▶ _ACTIVITY_:
Output only the lines below from the one containing "Te -2.241 2.415 6.368" to the one containing "Te -4.352 8.929 14.356", exactly as written, both ends kept.

[Dataset entries]
***

Relaxed structures: Bi2Sb2Ga2Te9

In a sheet of Bi2Sb2Ga2Te9, one Sb atom in 4 was replaced by Ge or Sn. All runs used one cell of 30 atoms, in which the atoms and the in-plane lattice relaxed.

A sheet of Bi2Sb2Ga2Te9, relaxed in r2SCAN:
30
Lattice="2.3882 11.2486 0 -8.5256 -0.1947 0 0 0 20.7173" pbc="T T F"
Te -6.281 2.22 6.377
Te -2.018 2.317 6.377
Te -5.842 9.453 6.82
Te -1.58 9.551 6.82
Te -3.701 5.951 6.872
Te 0.562 6.048 6.872
Ga -5.826 4.472 7.73
Ga -1.564 4.57 7.73
Bi -4.177 1.128 8.267
Bi 0.086 1.226 8.267
Sb -3.868 8.438 8.602
Sb 0.395 8.535 8.602
Te -4.648 3.732 9.991
Te -0.385 3.83 9.991
Te -6.394 -0.146 10.359
Te -2.131 -0.049 10.359
Te -5.752 7.224 10.726
Te -1.489 7.321 10.726
Sb -6.532 2.519 12.116
Sb -2.27 2.616 12.116
Bi -6.223 9.828 12.451
Bi -1.96 9.926 12.451
Ga -4.574 6.484 12.987
Ga -0.311 6.582 12.987
Te -6.699 5.006 13.846
Te -2.436 5.103 13.846
Te -4.558 1.503 13.898
Te -0.295 1.601 13.898
Te -4.119 8.737 14.34
Te 0.144 8.834 14.34

A sheet of Bi2Sb2Ga2Te9, relaxed in PBEsol:
30
Lattice="2.3227 11.0532 0 -8.4105 -0.1661 0 0 0 20.7173" pbc="T T F"
Te -6.21 2.195 6.4
Te -2.005 2.278 6.4
Te -3.674 5.894 6.885
Te 0.531 5.977 6.885
Te -5.815 9.296 6.861
Te -1.61 9.379 6.861
Ga -5.774 4.429 7.775
Ga -1.569 4.512 7.775
Bi -4.126 1.115 8.288
Bi 0.079 1.198 8.288
Sb -3.842 8.297 8.664
Sb 0.363 8.38 8.664
Te -4.522 3.731 10.014
Te -0.317 3.814 10.014
Te -6.308 -0.125 10.359
Te -2.103 -0.042 10.359
Te -5.771 7.073 10.703
Te -1.566 7.156 10.703
Sb -6.451 2.507 12.053
Sb -2.246 2.59 12.053
Bi -6.167 9.69 12.429
Bi -1.961 9.773 12.429
Ga -4.519 6.376 12.942
Ga -0.314 6.459 12.942
Te -6.619 4.91 13.832
Te -2.414 4.994 13.832
Te -4.478 1.508 13.856
Te -0.273 1.591 13.856
Te -4.083 8.609 14.317
Te 0.122 8.692 14.317

A sheet of Bi2Sb2Ga2Te9, relaxed in HSE06:
30
Lattice="2.3878 11.2005 0 -8.4978 -0.1994 0 0 0 20.7173" pbc="T T F"
Te -6.276 2.201 6.407
Te -2.027 2.3 6.407
Te -5.827 9.401 6.845
Te -1.578 9.501 6.845
Te -3.712 5.932 6.897
Te 0.537 6.032 6.897
Ga -5.835 4.453 7.761
Ga -1.586 4.553 7.761
Bi -4.173 1.116 8.28
Bi 0.076 1.216 8.28
Sb -3.862 8.394 8.615
Sb 0.387 8.494 8.615
Te -4.624 3.711 9.997
Te -0.375 3.81 9.997
Te -6.373 -0.15 10.359
Te -2.124 -0.05 10.359
Te -5.735 7.191 10.72
Te -1.486 7.29 10.72
Sb -6.497 2.507 12.102
Sb -2.248 2.607 12.102
Bi -6.186 9.785 12.437
Bi -1.937 9.885 12.437
Ga -4.524 6.448 12.956
Ga -0.275 6.548 12.956
Te -6.647 4.97 13.821
Te -2.398 5.069 13.821
Te -4.532 1.5 13.873
Te -0.283 1.6 13.873
Te -4.083 8.701 14.311
Te 0.166 8.8 14.311

Ge substituting for Sb in a sheet of Bi2Sb2Ga2Te9, 1 in 4, relaxed in r2SCAN:
30
Lattice="2.0515 11.1274 0 -8.4779 0.0513 0 0 0 20.7173" pbc="T T F"
Te -6.411 2.335 6.335
Te -2.156 2.308 6.355
Te -3.87 5.99 6.849
Te 0.363 5.972 6.811
Te -6.651 9.648 6.798
Te -2.42 9.566 6.849
Ga -5.997 4.587 7.681
Ga -1.787 4.563 7.71
Bi -0.081 1.207 8.258
Bi -4.327 1.251 8.261
Sb -0.081 8.456 8.535
Sb -4.32 8.534 8.695
Te -0.478 3.931 9.926
Te -4.842 3.88 9.979
Te -4.372 11.116 10.333
Te -0.156 11.132 10.354
Te -6.82 7.294 10.785
Te -2.572 7.275 10.77
Sb -2.133 2.733 12.08
Ge -6.246 2.78 12.364
Bi -6.473 9.936 12.393
Bi -2.257 9.977 12.492
Ga -3.904 6.587 12.972
Ga 0.356 6.558 13.012
Te -0.053 1.696 13.721
Te -6.003 5.136 13.892
Te -1.782 5.155 13.878
Te -4.437 1.578 13.967
Te -4.356 8.81 14.349
Te -0.08 8.816 14.357

Ge substituting for Sb in a sheet of Bi2Sb2Ga2Te9, 1 in 4, relaxed in PBEsol:
30
Lattice="2.0367 10.9098 0 -8.2531 0.0202 0 0 0 20.7173" pbc="T T F"
Te -6.239 2.335 6.356
Te -2.108 2.399 6.448
Te -3.884 5.983 6.783
Te -2.272 9.328 6.835
Te -6.41 9.369 6.858
Te 0.131 5.846 6.979
Ga -5.922 4.556 7.792
Bi -4.183 1.18 8.24
Ga -2.051 4.475 8.159
Bi -0.038 1.218 8.293
Sb -4.217 8.301 8.662
Sb -0.075 8.253 8.66
Te -4.343 3.865 9.924
Te -0.134 3.82 10.07
Te -6.235 0.023 10.346
Te -2.122 0.033 10.357
Te -2.343 7.04 10.721
Te -6.462 7.078 10.727
Ge -6.21 2.652 12.05
Sb -2.048 2.656 12.071
Bi -6.229 9.748 12.404
Bi -2.126 9.75 12.433
Ga -3.854 6.382 12.865
Ga 0.292 6.398 12.894
Te -4.337 1.6 13.776
Te 0.025 1.637 13.764
Te -5.899 4.913 13.765
Te -1.767 4.999 13.895
Te -4.182 8.587 14.31
Te -0.04 8.614 14.324

Ge substituting for Sb in a sheet of Bi2Sb2Ga2Te9, 1 in 4, relaxed in HSE06:
30
Lattice="2.0427 11.0772 0 -8.4633 0.0551 0 0 0 20.7173" pbc="T T F"
Te -6.408 2.311 6.365
Te -2.153 2.288 6.386
Te -6.654 9.599 6.827
Te 0.351 5.949 6.853
Te -3.878 5.964 6.901
Te -2.425 9.506 6.883
Ga -6.01 4.558 7.718
Ga -1.802 4.536 7.753
Bi -4.32 1.221 8.26
Bi -0.087 1.169 8.265
Sb -0.077 8.415 8.571
Sb -4.296 8.49 8.739
Te -0.452 3.913 9.943
Te -4.794 3.856 9.988
Te -4.364 11.075 10.343
Te -0.165 11.079 10.352
Te -6.791 7.279 10.774
Te -2.548 7.254 10.758
Sb -2.122 2.75 12.035
Ge -6.207 2.759 12.312
Bi -6.471 9.91 12.381
Bi -2.26 9.962 12.506
Ga -3.927 6.569 12.928
Ga 0.334 6.535 12.977
Te -0.047 1.722 13.658
Te -6.008 5.108 13.842
Te -1.798 5.135 13.832
Te -4.437 1.579 13.952
Te -4.364 8.782 14.321
Te -0.087 8.788 14.335

Sn substituting for Sb in a sheet of Bi2Sb2Ga2Te9, 1 in 4, relaxed in r2SCAN (doubtful: the cells may differ in a second way, such as a distortion that only some of them made, so their differences needn't come from the stated change):
30
Lattice="1.9012 11.1615 0 -8.4927 0.1684 0 0 0 20.7173" pbc="T T F"
Te -2.241 2.415 6.368
Te -6.481 2.486 6.357
Te 1.604 9.553 6.826
Te -2.643 9.657 6.823
Te -4.792 6.137 6.86
Te -0.557 6.054 6.877
Ga -6.912 4.747 7.698
Ga -2.688 4.659 7.736
Bi -0.086 1.232 8.254
Bi -4.331 1.32 8.266
Sb -0.358 8.532 8.625
Sb -4.619 8.654 8.612
Te 0.413 3.835 9.969
Te -3.863 3.917 10.008
Te -4.474 11.278 10.339
Te -2.118 0.043 10.36
Te -2.736 7.41 10.74
Te -6.971 7.483 10.719
Sb -1.935 2.699 12.137
Sn -6.235 2.78 12.115
Bi -2.272 10.002 12.431
Bi -6.511 10.118 12.474
Ga 0.352 6.589 12.991
Ga -3.906 6.668 13.008
Te -6.032 5.281 13.833
Te 0.236 1.557 13.927
Te -3.973 1.712 13.852
Te -1.774 5.194 13.857
Te -0.123 8.84 14.34
Te -4.352 8.929 14.356

Sn substituting for Sb in a sheet of Bi2Sb2Ga2Te9, 1 in 4, relaxed in PBEsol (doubtful: the cells may differ in a second way, such as a distortion that only some of them made, so their differences needn't come from the stated change):
30
Lattice="1.912 10.9693 0 -8.3653 0.1356 0 0 0 20.7173" pbc="T T F"
Te -6.371 2.412 6.375
Te -2.193 2.358 6.39
Te -4.679 6.038 6.868
Te -0.511 5.979 6.882
Te -2.543 9.447 6.869
Te -6.727 9.51 6.86
Ga -6.763 4.649 7.754
Ga -2.594 4.578 7.798
Bi -0.08 1.199 8.272
Bi -4.265 1.271 8.284
Sb -4.516 8.447 8.678
Sb -0.319 8.365 8.68
Te 0.31 3.83 9.982
Te -3.895 3.889 10.029
Te -4.371 11.057 10.339
Te -2.09 0.037 10.355
Te -2.586 7.213 10.715
Te -6.762 7.272 10.709
Sn -6.135 2.732 12.038
Sb -1.912 2.66 12.067
Bi -2.206 9.837 12.416
Bi -6.383 9.919 12.446
Ga -3.84 6.527 12.961
Ga 0.358 6.461 12.962
Te -3.928 1.67 13.82
Te -5.924 5.132 13.832
Te -1.737 5.062 13.846
Te 0.23 1.561 13.871
Te -0.1 8.695 14.325
Te -4.265 8.767 14.333

Sn substituting for Sb in a sheet of Bi2Sb2Ga2Te9, 1 in 4, relaxed in HSE06 (doubtful: the cells may differ in a second way, such as a distortion that only some of them made, so their differences needn't come from the stated change):
30
Lattice="1.8861 11.1122 0 -8.4656 0.1746 0 0 0 20.7173" pbc="T T F"
Te -2.22 2.401 6.396
Te -6.444 2.475 6.385
Te -2.633 9.615 6.845
Te -0.533 6.039 6.904
Te -4.75 6.126 6.881
Te 1.599 9.499 6.852
Ga -6.861 4.738 7.724
Ga -2.652 4.644 7.768
Bi -0.075 1.223 8.266
Bi -4.306 1.311 8.28
Sb -0.35 8.489 8.646
Sb -4.603 8.618 8.616
Te 0.404 3.813 9.969
Te -3.862 3.901 10.015
Te -4.469 11.233 10.338
Te -2.11 0.045 10.36
Te -2.73 7.385 10.738
Te -6.948 7.456 10.712
Sb -1.94 2.698 12.118
Sn -6.237 2.767 12.108
Bi -2.283 9.962 12.415
Bi -6.51 10.086 12.465
Ga -3.928 6.639 12.982
Ga 0.316 6.559 12.962
Te -3.966 1.721 13.822
Te -1.797 5.163 13.833
Te -6.045 5.258 13.81
Te 0.21 1.55 13.908
Te -0.147 8.811 14.312
Te -4.36 8.902 14.329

***

▶ _RESULT OF THIS EXERCISE_:
Te -2.241 2.415 6.368
Te -6.481 2.486 6.357
Te 1.604 9.553 6.826
Te -2.643 9.657 6.823
Te -4.792 6.137 6.86
Te -0.557 6.054 6.877
Ga -6.912 4.747 7.698
Ga -2.688 4.659 7.736
Bi -0.086 1.232 8.254
Bi -4.331 1.32 8.266
Sb -0.358 8.532 8.625
Sb -4.619 8.654 8.612
Te 0.413 3.835 9.969
Te -3.863 3.917 10.008
Te -4.474 11.278 10.339
Te -2.118 0.043 10.36
Te -2.736 7.41 10.74
Te -6.971 7.483 10.719
Sb -1.935 2.699 12.137
Sn -6.235 2.78 12.115
Bi -2.272 10.002 12.431
Bi -6.511 10.118 12.474
Ga 0.352 6.589 12.991
Ga -3.906 6.668 13.008
Te -6.032 5.281 13.833
Te 0.236 1.557 13.927
Te -3.973 1.712 13.852
Te -1.774 5.194 13.857
Te -0.123 8.84 14.34
Te -4.352 8.929 14.356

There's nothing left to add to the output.